1. As mentioned previously, it is proper to make siyumim during the Nine Days. There are those who make a siyum after completing the study of a chapter from the Talmud and others who make a siyum after studying a tractate of Mishnayos without studying the Gemara. However, according to all opinions, a siyum can be made after studying a tractate complete with its Gemara.

There are many tractates to choose from. Based on the principle, “When there is a choice between two matters, one of continuous relevance and one which is not of continuous relevance, the one of continuous relevance is given preference,” preference was given to the tractate of Tamid whose name means “continuous.”1 However, since it is improper to “skip over mitzvos,” a siyum will also be made on the first tractate of the Talmud, Berachos.

Berachos is also relevant to the present occasion for we have just completed the evening service including the recitation of the Shema, the subject matter of the first teachings in Berachos. Berachos was chosen as the first of the tractates of the Talmud because it centers on the fear of heaven as it is stated “The beginning of wisdom is the fear of G‑d.” In that context, Rabbi Avraham, the son of the Maggid of Mezritch, explained that the question, “From which time (מאימתי) is the Shema read?”2 can be interpreted to mean, “The Shema must be read out of awe.”3 This awe is expressed in the recitation of the Shema which is associated with the acceptance of the yoke of heaven.

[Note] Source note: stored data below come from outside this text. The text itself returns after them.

First-principles data

Formula	Space group	System	Functional	Remark	Result	measured
IrPt3	P4/nmm	-	HSEsol	-	average DOS within approximately ±0.2 eV of the Fermi level 1.079 states/eV per atom	-
WRhPt	I4mm	(110) slab, d_slab = 7.8 Å	DFT-LDA	-	work function φ 5.1 eV	-
gold(II) fluoride	Cmce	free-standing 2D crystal, 1L	HSE06+D3(BJ)	-	work function φ 6.7 eV	-
fluorite-type PtSn2	Fm-3m	W substituting for Pt, 1 in 8	AM05	-	average DOS within approximately ±0.4 eV of the Fermi level 0.416 states/eV per atom	-
CoNiSi2	P21	(100) surface, 13.2 Å film	GGA-PBEsol	-	average DOS within approximately ±0.2 eV of the Fermi level 0.341 states/eV per atom	-
VNbCSn	P-3m1	chromium-for-vanadium substitution (Cr_{V}), 1 of 8 replaced	r²SCAN	doubtful	energy of substitution 0.9 eV	-
Ni3Cu4	C2/m	(100) surface, 5.4 Å film	PBEsol+SOC	-	work function φ 4.5 eV	-
Nb4Ru5Zn	P4/mmm	(101) surface, 12.3 Å film	vdW-DF3-opt2	-	average DOS within approximately ±0.2 eV of the Fermi level 0.627 states/eV per atom	-
TiNb2Sb	P42/mmc	neutral Sb-on-Ti antisite, 32-atom cell	HSE12	-	average DOS within approximately ±0.4 eV of the Fermi level 0.546 states/eV per atom	-
Rb2KAs	P63/mmc	silicon-for-arsenic substitution (Si_{As}), 1 of 8 replaced	HSE	-	calculated E_gap (HOMO-LUMO) 0.000 eV	-
HfFe4Ge2	P42/mnm	(100) surface, 10.4 Å film	GGA-PBEsol	-	average DOS within approximately ±0.2 eV of the Fermi level 0.874 states/eV per atom; spin polarization P close to the Fermi level 3.75 %; maximum local spin moment 2.401 μB	-
TiMo2	I4/mmm	(110) slab, d_slab = 6.6 Å	GGA-PBEsol	-	work function φ 4.7 eV	-
beta-trilithium tantalate	-	-	HSE	-	calculated largest spacing between adjacent energy levels near the Fermi level 6.202 eV; calculated E_gap (HOMO-LUMO) 6.202 eV	smallest direct gap 4.85 eV (diffuse reflectance)
La2Cu8AlIn	Immm	-	WC	-	average DOS within approximately ±0.4 eV of the Fermi level 0.532 states/eV per atom	-
Ti4InSnC2	P-6m2	neutral tin vacancy (V_{Sn}), 32-atom cell, chemical potentials of the pure elements	r²SCAN	-	E_form 1.8 eV	-
Ga3AlN2P2	R3m	(11-20) slab, d_slab = 7.0 Å	r²SCAN	-	average distance from each atom to its closest neighbor 1.990 Å; z_max − z_min of the slab's atomic positions 6.327 Å; shortest interatomic distance 1.806 Å	-
Ra2Bi3SbO12	C2	-	r²SCAN	-	average volume per atom 18 Å³/atom	-
Rb2Li2ZrTe4	C2	neutral rubidium vacancy (V_{Rb}), 36-atom cell, chemical potentials of the pure elements	r²SCAN	-	E_form 3.3 eV	-
cubic BaFeO3	Pm-3m	-	r²SCAN	doubtful	spin polarization P close to the Fermi level 36.34 %	-
PdAu	C2/m	neutral interstitial hydrogen atom (H_{i}), Au-rich limit, 36-atom supercell	HSE	doubtful: it includes the strain energy of another functional's geometry	E_form -0.2 eV	-
cobalt phosphosulphide	P21/c	(010) slab, d_slab = 13.4 Å	HSE	-	electron affinity 4.4 eV	-
RhAg2Zn5	I4/mmm	(100) slab, d_slab = 7.8 Å	GGA-PBEsol	-	work function φ 4.5 eV	-
W3Mo2S7Se3	Cm	-	rVV10	-	calculated largest spacing between adjacent energy levels near the Fermi level 0.854 eV; calculated E_gap (HOMO-LUMO) 0.854 eV	-
BeZnS2	Pmn21	-	v2-sregTM	doubtful	hole effective mass mh* harmonically averaged over directions 0.736 mₑ	-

{"compound": "La5Ni2PtGa2Si3BrF", "space_group": "P-3m1", "method": "r2SCAN+rVV10", "average volume per atom [Å³ per atom]": 22.4}
{"compound": "rhombohedral holmium(III) sulfide(0001)", "space_group": "R3̄c", "method": "r2SCAN meta-GGA", "remark": "4f levels left out", "IP [eV]": 7.65}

| Compound | Case | Theory | Remark | Result |
|---|---|---|---|---|
| aqueous conversion of [TaO(OH)3(H2O)2] and C3H4O4 into [Ta(C3H2O4)(OH)3(H2O)] with elimination of 2 H2O | ligand, in any protonation state: malonate | ωB97M-V/C-PCM//B3LYP-D4 with no outer waters | not checked against measurements, and ωB97M-V/SMD's mean absolute error on binding constants is 8.1 log units | log10 of the equilibrium constant at 25 °C 9.4 |
| ligand-exchange equilibrium [VO2F(OH)]⁻ + HF ⇌ [VO2F2]⁻ + H2O in water | - | r²SCAN-D4/SMD//B3LYP-D4 with 12 explicit outer waters | not checked against measurements, and ωB97M-V/SMD's mean absolute error on binding constants is 1.8 log units | log10 of the equilibrium constant at 25 °C -0.7 |
| [Hf(OH)2(H2O)6]²⁺ + NH2OH = [Hf(NH2O)(OH)(H2O)5]²⁺ + 2 H2O (aqueous) | ligand, in any protonation state: hydroxylamine | r²SCAN-D4/SMD//B3LYP-D4 with 12 explicit outer waters | not checked against measurements, and ωB97M-V/SMD's mean absolute error on binding constants is 1.8 log units | log10 of the equilibrium constant at 25 °C 5.2 |
| ligand-exchange equilibrium [Ge(OH)5]⁻ + H4SiO4 ⇌ [Ge(H3SiO4)(OH)4]⁻ + H2O in water | ligand, in any protonation state: silicate | ωB97M-V/SMD//B3LYP-D4 with no outer waters | not checked against measurements, and ωB97M-V/SMD's mean absolute error on binding constants is 8.1 log units | log10 of the equilibrium constant at 25 °C 3.0; standard Gibbs energy of reaction at 25 °C -16.9 kJ/mol |
| aqueous conversion of [Ti(C2H4NO2)(OH)3(H2O)] and C2H5NO2 into [Ti(C2H4NO2)2(OH)2] with elimination of 2 H2O | ligand, in any protonation state: glycinate | ωB97M-V/SMD//B3LYP-D4 with no outer waters | not checked against measurements, and ωB97M-V/SMD's mean absolute error on binding constants is 8.1 log units | log10 of the equilibrium constant at 25 °C 3.6; standard Gibbs energy of reaction at 25 °C -20.3 kJ/mol |
| the aqueous equilibrium [SiF5(OH)]²⁻ + HF ⇌ [SiF6]²⁻ + H2O | - | ωB97M-V/SMD//B3LYP-D4 with no outer waters | not checked against measurements, and ωB97M-V/SMD's mean absolute error on binding constants is 8.1 log units | log10 of the equilibrium constant at 25 °C 11.2; standard Gibbs energy of reaction at 25 °C -63.7 kJ/mol |
| reaction [TaO(OH)3(H2O)2] + C3H7NO2 ⇌ [TaO(C3H7NO2)(OH)3(H2O)] + H2O in aqueous solution | ligand, in any protonation state: L-alaninate | ωB97M-V/SMD//B3LYP-D4 with 12 explicit outer waters plus a DLPNO-CCSD(T) correction found without them | not checked against measurements, and ωB97M-V/SMD's mean absolute error on binding constants is 1.8 log units | log10 of the equilibrium constant at 25 °C 0.2 |
| the aqueous equilibrium [TiO(OH)4]²⁻ + Cl⁻ + H⁺ ⇌ [TiO2Cl(OH)]²⁻ + 2 H2O | - | LC-ωPBE-D3(BJ)/SMD//B3LYP-D4 with no outer waters and a literature proton hydration energy | not checked against measurements, and ωB97M-V/SMD's mean absolute error on binding constants is 8.1 log units | log10 of the equilibrium constant at 25 °C 12.4 |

Calculated properties

Calculations on InZn4Al2 [C2/m] with PET-OMAD-S (machine-learned potential) (remark: doubtful) yield a bulk modulus K of 68 GPa.

Calculations on CaMg2Cu3 [P4/mmm] with DFT (PBEsol) yield a bulk modulus K of 61 GPa.

With SevenNet-0 (machine-learned potential), we obtain for YNi4Cu [F-43m] a bulk modulus K of 153 GPa.

With PET-OMat-S (machine-learned potential), we obtain for Ta2MnVPt4 [Cmmm] a bulk modulus K of 207 GPa.

Calculations on NbRu3B [Pm-3m] with SevenNet-l3i5 (machine-learned potential) yield a bulk modulus K of 281 GPa.

With MACE-MPA-0 (machine-learned potential), we obtain for Ca4CdCuO6 [C2/m] a bulk modulus K of 97 GPa.

With MACE-MPA-0 (machine-learned potential), we obtain for LaBiO2Se [P2_1/m] a bulk modulus K of 70 GPa.

Calculations on NaAgMgSnS4 [I-4] with DFT (PBEsol) yield a bulk modulus K of 46 GPa.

TaMoSSe₃ (No. 156); PBEsol; density of states within about 0.2 eV of the Fermi level 0.444 states/eV per atom
ZrSi5C5Sn (Cm); PBEsol; energy of formation 0.10 eV/atom
ZrMoMn₂Ru₄ (No. 166); PBEsol; lattice constant a 4.332 Å; lattice constant c 21.31 Å; density 10.09 g/cm³; mean distance to the nearest neighbour 2.600 Å; shortest distance from Mn to its first shell of neighbours 2.590 Å; longest distance from Mn to its first shell of neighbours 3.072 Å
InSbSe₂Te, free-standing 2D crystal, in the BiSbSe₂Te lattice; PBE0@PBE; calculated band gap 1.70 eV
TlAlAs₂ (No. 123); PET-MAD-S 1.6 (machine-learned potential); lowest optical phonon at the zone centre (negative if imaginary) 32.54 cm⁻¹
Mg₄SSe₃ (No. 156); r²SCAN; energy of formation -1.51 eV/atom
Mo2SeTe3 (P3m1), -0.5% biaxial strain in the (0001) plane; rev-vdW-DF2; energy relative to the unstrained cell 0.683 meV/atom; mean in-plane stress, positive in tension -0.858 GPa
TaW4CN4 (P-6m2), +3% biaxial strain in the (0001) plane; r²SCAN (remark: doubtful: the k-mesh, or the interpolation on it, may be too coarse); density of states within about 0.2 eV of the Fermi level 0.403 states/eV per atom
rutile tantalum(IV) oxide; vdW-DF-cx; density of states within about 0.2 eV of the Fermi level 0.407 states/eV per atom
antiperovskite MgCNi₃; RPBE; volume 11.4 Å³/atom
CdNiSe₂ (No. 160), (0001)-plane biaxial strain: +0.8%; PET-OMat-S (machine-learned potential); energy relative to the unstrained cell 0.793 meV/atom; mean in-plane stress, positive in tension 0.660 GPa
PbCaTi₂O₆ (No. 123), 4.5 GPa; r2SCAN+rVV10; calculated smallest direct gap 2.548 eV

Simulation summary

cubic Ga₇Zr (Fm3̄m, no. 225) by HSE06 => calculated band gap 0.00 eV
rhombohedral HfAl₂ZnO₆ (R3, no. 146) by GW (G0W0 from HSE06) => calculated band gap 6.82 eV
trigonal Cu₃KSe₂ (P3̄m1, no. 164) by DD-r2SCANH => calculated band gap 2.42 eV
orthorhombic Ga₄Au₂YCa (Amm2, no. 38) by rMS-RPBEl => calculated band gap 0.00 eV
rhombohedral ReCsCl₆ (R3̄, no. 148) by r2SCAN+SOC => calculated band gap 0.00 eV
YInO3 (Pnma), +1.5% shear strain between [001] and [010] by r²SCAN => calculated band gap 3.43 eV; vs expt.: unstrained YInO3 (P63cm): band gap = 3.8 eV (powder, diffuse reflectance edge)
tetragonal AuNb₂Ti₃ (P4/mmm, no. 123) by HSE06 => calculated band gap 0.00 eV
rhombohedral Al₂Ga₅SbAs₆ (R3m, no. 160), uniaxial strain ε = +2% along [112̄0] by HSE06 => calculated band gap 0.44 eV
DFT results

ordered HgS0.5Se0.5 in P3m1 | Stillinger-Weber (force field) (remark: without LO-TO splitting) | highest zone-center phonon: 339 cm⁻¹
C20H16Br4InS8Se8 in P-1 | HSE06+D3(BJ) | theoretical band gap: 0.00 eV
ordered SiS0.5Se1.5 in C2/m, C2/m ordering, 50% unlike pairs | rVV10 | electron effective mass: 0.64 electron masses
Co3AuAl4 in P3m1 | PBEsol | magnetic moment: 0.45 μB per atom
BaSrSb2O6 in Cm | MS1 | onset of strong absorption (10 per μm): 1.845 eV | reflectance at 589 nm: 37.16 % | refractive index at 589 nm: 3.079 | extinction coefficient at 589 nm: 1.720 | refractive index at 193 nm: 2.180 | extinction coefficient at 193 nm: 0.999
Zn4NiAgGa2 in P4/mmm | SevenNet-l3i5 (machine-learned potential) (remark: doubtful: the cell is unstable against strain in DFT) | elastic constant C11: 90.36 GPa | elastic constant C12: 83.50 GPa | elastic constant C13: 85.20 GPa | elastic constant C33: 167.8 GPa | elastic constant C44: 20.53 GPa
Pd5Ag in C2/m, under biaxial strain of +1% in the (001) plane | HSE06 | theoretical band gap: 0.00 eV
C2H3AgClN in P21/m, at a pressure of 0.5 GPa | rVV10 | theoretical band gap: 3.07 eV
SrPdSn4 in Cmcm, on the lattice of CaPdSn4 | r2SCAN | theoretical band gap: 0.00 eV
Sc3CuSiS7 in P63, under +1.12% shear between [1-100] and [11-20] | HSE06 | theoretical smallest direct gap: 2.604 eV
CoFeAl in I4mm | r2SCAN-L | magnetic moment: 1.13 μB per atom
Ta7Co6 mu phase | TASK | theoretical band gap: 0.00 eV
Pd2Ni in I4/mmm, ferromagnetic (001) sheets with alternating magnetization | HSE03 (remark: doubtful: it includes the strain energy of another functional's geometry) | energy relative to the ferromagnetic start: 34.42 meV per Ni atom
PbV2O6 in Pmma | PBEsol | volume: 11.8 Å³ per atom
SrFe2Se4 in I4/m, +1.6% biaxial strain in the (001) plane | SevenNet-0 (machine-learned potential) | energy relative to the unstrained cell: 1.802 meV/atom | mean in-plane stress, positive in tension: 0.721 GPa
LiBSe2 in I-42d, uniaxial strain ∥ [001]: -1.5% | HSE06 | volume: 17.5 Å³ per atom
InSiGe2C3N in Pm | optB86b-vdW | electron effective mass: 0.36 electron masses
EuCuSH in P4/nmm | Hartree-Fock | magnetic moment: 1.75 μB per atom
Pb4BiSbBr2 in P-1 | r2SCAN | density of states within about 0.4 eV of the Fermi level: 0.233 states/eV per atom | energy relative to the P2/m order: 70.15 meV/atom
W5Cu in P4/mmm | r2SCAN | formation energy: 0.22 eV per atom
CoPt2Pd in P4/mmm | r2SCAN | magnetic moment: 0.76 μB per atom
SrCaLa2CoTe2O12 in R3 | PBEsol (remark: doubtful: the gap is so narrow that the bands may be inverted) | electron effective mass: 3.94 electron masses
RhAl2Cu2 in P4/m, -0.5% biaxial strain in the (001) plane | mBEEF (remark: doubtful: it relaxed to a cell whose proportions differ from the given one's by over 8%) | volume: 12.6 Å³ per atom
L21 NbCo2Al, magnetic moments in a 120° spiral | PBEsol | mean distance to the nearest neighbour: 2.551 Å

Simulation summary

According to PBEsol, the band of the symmetric Si-Cl stretch of Cl bonded to Si (one mode per cell) at the reacting site after the step SiCl2(g) + Cl* → SiCl3* (at a surface Si atom) on Cl/Si(110) (cell area 1.3 nm²) (remark: the product may have lower forms) has a harmonic wavenumber of 494 cm-1.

Compound; Symmetry; System; Functional; Remark; Electron effective mass m* [m₀]; experiment
ordered Ge₀.₂₅Si₀.₇₅O₂; C2/m; +1% axial strain in the [001] direction; r2SCAN; -; 0.48; -
GeSi₅; Pmma; uniaxial [010] strain of -2.4%, laterally clamped; PBE; doubtful; 0.29; -
MgPb5Se3Te3; P3m1; -; PBEsol; -; 0.38; -
Ru2Si3; Pbcn; -; PBEsol; -; 1.30; electron mass = 3.9 m_e (orthorhombic, Hall mobility and Seebeck)
Cd₃TeO₆; P2₁/c; +1% (001) biaxial strain; PBEsol; -; 0.16; -
In3GaAlP5; R3m; -; PBEsol; -; 0.10; -
ordered Ge₂.₅Si₀.₅N₄; R-3m; -3.6% axial strain in the [1-100] direction; PBEsol; -; 0.36; -
zinc tin oxide ZnSnO₃; R32; -; PBE+D3(BJ); -; 0.16; -
HfZr3S8; P-4m2; -; revPBE; -; 0.20; -
HfSi2N4; R3m; on the lattice of GeSi2N4; LDA; -; 0.45; -
cadmium thiogallate (CdGa₂S₄); -; -; PBE; -; 0.21; electron mass = 0.19 m_e (single crystal, in the basal plane, 10 K, analysis of measured exciton spectra)
yttrium scandium gallium nitride YScGaN₃; I4mm; -; PBE; -; 0.17; -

monoclinic KRbIn2As2O (Cm, no. 8), +0.75% shear strain between [010] and [100] by HSE06 (remark: without LO-TO splitting) → highest-frequency Γ mode without LO–TO splitting 591 cm⁻¹
tetragonal BeCdPb2P4 (I-4, no. 82) by PET-OMAD-S (machine-learned potential) (remark: without LO-TO splitting) → highest-frequency Γ mode without LO–TO splitting 546 cm⁻¹
rhombohedral Pt3S2 (R32, no. 155) by HISS (remark: without LO-TO splitting) → highest-frequency Γ mode without LO–TO splitting 313 cm⁻¹
tetragonal Hg2SeTe (I-42d, no. 122), on the lattice of Cd2SeTe by PBEsol (remark: without LO-TO splitting) → highest-frequency Γ mode without LO–TO splitting 172 cm⁻¹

Simulation summary

crystal & symmetry & case & theory & remark & result \\
\hline
AgVO3 & P1 & Hg substituting for Ag (site 2 of 4), 1 in 8 & GGA-PBEsol & doubtful: it relaxed to a cell whose proportions differ from the given one's by over 8% & total spin magnetic moment of the cell 0.999 μB; highest spin moment of any atom 0.166 μB \\
Ba₃Fe₃Si₂TaO₁₄ & P321 & V_Si×, 46-atom cell & r2SCAN+rVV10 & not the ground state & total spin magnetic moment of the cell 28 μB; highest spin moment of any atom 3.879 μB \\
LuY₂La₃O₉ & P3m1 & N_O (next to 2 La, 1 Lu and 1 Y), 3.7% N & GGA-PBEsol & - & total spin magnetic moment of the cell 1 μB; highest spin moment of any atom 0.683 μB \\
tavorite FeSO₄F & C2/c & Mn_Fe, 1 in 4 & MGGAC & not the ground state & total spin magnetic moment of the cell 19 μB; highest spin moment of any atom 4.318 μB \\
scheelite-type yttrium vanadate & I4₁/a & v_O×, 24-atom cell & PBEsol+SOC & - & total spin magnetic moment of the cell 1.998 μB; highest spin moment of any atom 1.429 μB; maximum on-site orbital magnetic moment (absolute value) 0.023 μB \\
ordered Hf₀.₅Zr₀.₅S₂ & C2/c & V_Zr×, 36-atom cell & r2SCAN+D3(BJ)-ATM & doubtful: the moment doesn't fit the electron count, so bands are partly filled on this k-mesh & total spin magnetic moment of the cell 1.006 μB; highest spin moment of any atom 0.317 μB \\
La2CoCrO6 & R-3 & neutral Cr vacancy, 40-atom cell & PBEsol+SOC & - & total spin magnetic moment of the cell 6.021 μB; highest spin moment of any atom 2.087 μB; maximum on-site orbital magnetic moment (absolute value) 0.028 μB \\
Zn₃CdMg₂S₆ & Cm & Br_S (next to 2 Cd and 2 Zn), 1 in 12 & LDA & doubtful: the moment doesn't fit the electron count, so bands are partly filled on this k-mesh & total spin magnetic moment of the cell 0.524 μB; highest spin moment of any atom 0.043 μB \\
RuZr₂Sr₃O₉ & P4/mmm & Y_Sr (site 1 of 2), 1 in 6 & HSE12s & doubtful & total spin magnetic moment of the cell 3 μB \\
Zn₃MgS₂Te₂ & P3m1 & Cu_Mg (next to 3 S and 1 Te), 1 in 6 & SCAN+rVV10 & doubtful & total spin magnetic moment of the cell 0.320 μB; highest spin moment of any atom 0.050 μB \\
barium iron tantalate & P4/mmm & N_O (next to 2 Ta), 1 in 24 & AM05 & not the ground state; doubtful & total spin magnetic moment of the cell 15.89 μB \\
ordered Cd₀.₂₅Zn₀.₇₅Se & P4̄m2 & Sb_Zn (site 1 of 2), 4.17% Sb & GGA-PBEsol & doubtful & total spin magnetic moment of the cell 0.250 μB; highest spin moment of any atom 0.074 μB \\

First-principles data

Q: What does PBEsol+D3(BJ) give for Sr2SeI2 in R-3m?
A: The hole mass (harmonic mean over directions) is 0.504 m_e, the shear modulus (Hill average) is 13.07 GPa, the Young's modulus (Hill average) is 33.13 GPa, the elastic constant C11 is 46.02 GPa and the elastic constant C12 is 12.72 GPa.

Q: What does HSE06+D3(BJ) give for TaW3SSe7 in P3m1?
A: The density of states within about 0.4 eV of the Fermi level is 0.143 states/eV per atom.

Q: What does DFT-r2SCAN give for Y2Ni3MnGe4 in P-4m2 (-0.8% biaxial strain parallel to (001)) (remark: doubtful)?
A: The spin polarisation near the Fermi level is 4.92 % and the energy relative to the unstrained cell is 1.228 meV/atom.

Task: estimate the DFT-PBEsol result for Mg2PbZnSe4 in Pm.
Answer: volume 26.6 Å³ per atom

Task: estimate the rMS-RPBEl result for CGeSi in P-3m1 (remark: doubtful: it includes the strain energy of another functional's geometry).
Answer: energy of formation 1.22 eV per atom

Task: estimate the r²SCAN+rVV10 result for MnS6F2 in C2/m (ferromagnetic (110) sheets with alternating magnetization).
Answer: density 2.892 g/cm³ and mean distance to the nearest neighbour 2.081 Å

Q: What does DFT-PBEsol give for CsKGe2Bi2 in P3m1?
A: The elastic constant C44 is 13.87 GPa, the Poisson's ratio (Hill average) is 0.261, the longitudinal speed of sound in a polycrystal is 2.753 km/s, the transverse speed of sound in a polycrystal is 1.566 km/s and the elastic Debye temperature is 157.9 K.

Task: estimate the rVV10 result for W5Se2 in I4/mmm.
Answer: volume 18.1 Å³ per atom

Task: estimate the sX-LDA result for Th4N2Sb2SO in C222 (in the unit cell of Th4N2Bi2SO).
Answer: onset of strong absorption (10 per μm) 1.190 eV, reflectance at 589 nm 38.48 %, refractive index at 589 nm 3.906, extinction coefficient at 589 nm 1.154, refractive index at 193 nm 1.554 and extinction coefficient at 193 nm 1.690

Task: estimate the DFT-HSE06 result for K2NiF4-type Sr2FeO4 (90° spin-spiral state).
Answer: largest spin moment on one atom 3.571 μB
When Sr2FeO4 (I4/mmm) is measured, the ordered moment is 3.5 μB (for Fe, the largest in a cycloid that falls to 1.9 μB, at 1.8 K, by neutron diffraction, on a powder).

Task: estimate the r²SCAN-L result for Y2NiGe6 in Amm2 (remark: doubtful: it includes the strain energy of another functional's geometry).
Answer: energy of formation -0.50 eV per atom

Task: estimate the DFT-PBEsol result for Ta5Ti3 in P4/mmm.
Answer: calculated band gap 0.00 eV

Task: estimate the LAK result for CoReS4 in Cmmm (remark: doubtful: it includes the strain energy of another functional's geometry).
Answer: energy of formation -0.21 eV per atom

Task: estimate the GW (G0W0 from PBEsol) result for TiRh in P4/mmm (-1% biaxial strain parallel to (001)).
Answer: density of states within about 0.2 eV of the Fermi level 1.028 states/eV per atom and mean Fermi velocity 3.813 10⁵ m/s

Q: What does PET-OMat-S+D3(BJ) (machine-learned potential) give for LiCuAg2Cl4 in Pmm2?
A: The energy relative to the I-42m order is -0.832 meV/atom.

Task: estimate the DFT (LDA) result for NaCaAs in F-43m (in the unit cell of NaCaP).
Answer: mean electron mass 0.62 electron masses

[GeF4(OH)(H2O)]⁻ + HF = [GeF5(H2O)]⁻ + H2O (aqueous) / DLPNO-CCSD(T)/CBS//B3LYP-D4 plus ωB97M-V/SMD solvation with no outer waters (remark: not checked against measurements, and ωB97M-V/SMD's mean absolute error on binding constants is 8.1 log units) / log10 of the equilibrium constant at 25 °C: 6.4
monoclinic HfO2 (P21/c), Pd on Hf's site, net spin 1 μB at charge -1 and 0 μB at charge -2, in a metastable form at charge -1 / DD-r2SCAN + one-dimensional multiphonon theory with HSE06 coupling (remark: a lower electronic state was found; the carrier changes its orbital on the way; the host also self-traps holes; from an extrapolated curve; other routes probably dominate; near or past the s-wave limit, so it only shows fast capture; depends on where the coupling is taken; such values missed their lab check badly, and real capture can be far faster) / direct multiphonon capture cross-section at 300 K (hole capture at charge -2): 2.1e-17 cm²
cubic indium(III) arsenide (No. 216), N_i center / r2SCAN+rVV10 / distance from the N atom to its nearest neighbour, As (charge +1): 1.80 Å / distance from the N atom to its nearest neighbour, As (charge 0): 1.79 Å
splitting of SiCl(CH3)2* into co-products SiClCH3* and CH3* on the (0001) face of ruthenium / RPBE//rev-vdW-DF2 / activation barrier from the adsorbed reactant: 0.47 eV
amorphous In-Ga-Zn oxide (In:Ga:Zn = 3:1:2), In atom (bonded to 5 O at 2.06 to 2.17 Å), defect-free, quenched sample 6 / LAK on r2SCAN geometries (remark: such values missed their lab check, which had only other elements; a learned potential made the glass) / quadrupole coupling C_Q of ¹¹⁵In: 113 MHz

This is drawn down into the worlds by reciting the phrase “Boruch Shaim... — Blessed be the Name...” and afterwards, through carrying out one’s service in the world as emphasized in the second paragraph of the Shema, “And you shall gather your grain...” This associates the beginning of the tractate with its conclusion, “Torah scholars increase peace within the world... The L‑rd will give strength to His people; the L‑rd will bless His people with peace.”

[This teaching is also the conclusion of the fourth chapter of the tractate of Tamid at which point the Gemara connected with this tractate is concluded. There are seven chapters of Mishnayos in the tractate. However, the Gemara concludes after the fourth chapter.4 ]

The tractate of Tamid itself concludes with the description of the Psalms the Levites would recite in the Beis HaMikdash each day and mentions the Psalm recited on the Shabbos, “A Psalm, a song for the Shabbos day.” Our Sages explain that this refers to “the era which is all Shabbos5 and rest forever.”6 This, however, is only an allusion and the simple meaning of the verse refers to the Shabbos day, which is a day of rest and peace. The latter interpretation is necessary for all the Psalms recited are associated with the creations G‑d brought into being on that day during the six days of creation. Similarly, the Psalm points out the contribution of the seventh day, the potential for rest.

This connects the tractate of Tamid to that of Berachos for as the Alter Rebbe writes in Iggeres HaTeshuvah, Shabbos is connected with the higher level of teshuvah which relates to the higher level of fear of G‑d, the quality taught by the tractate of Berachos.

The above is also connected with the siyum of the entire Talmud which, like the siyum of Berachos, also focuses on the quality of peace, “The Holy One, Blessed be He, did not find a vessel which could contain blessing for Israel except peace as it says, ‘The L‑rd will give strength to His people; the L‑rd will bless His people with peace.’ ” This refers to the ultimate peace which will be realized in the Messianic Age as evident from the teachings which precede it.

This is connected to the other tractates for, as mentioned, the conclusion of the tractate of Tamid also mentions the Messianic Age and the peace of this era will be “a vessel to contain blessings.” Blessings are connected with the tractate of that name, Berachos.7

It is appropriate that the practice of making siyumim should be continued throughout the Nine Days even on the day of Tishah BeAv. A suggestion was made to hold a siyum on that day after the fast was concluded. Alternatively, a siyum could be made during the day itself since, as it appears from the practice of the Rebbe Rashab, it is not necessary to connect a siyum with an actual meal.

Also, it is appropriate to increase our gifts to tzedakah on these days and thus, this gathering will also be concluded by distributing money for tzedakah. May these activities hasten the coming of Mashiach.8 May he come immediately, on this very night.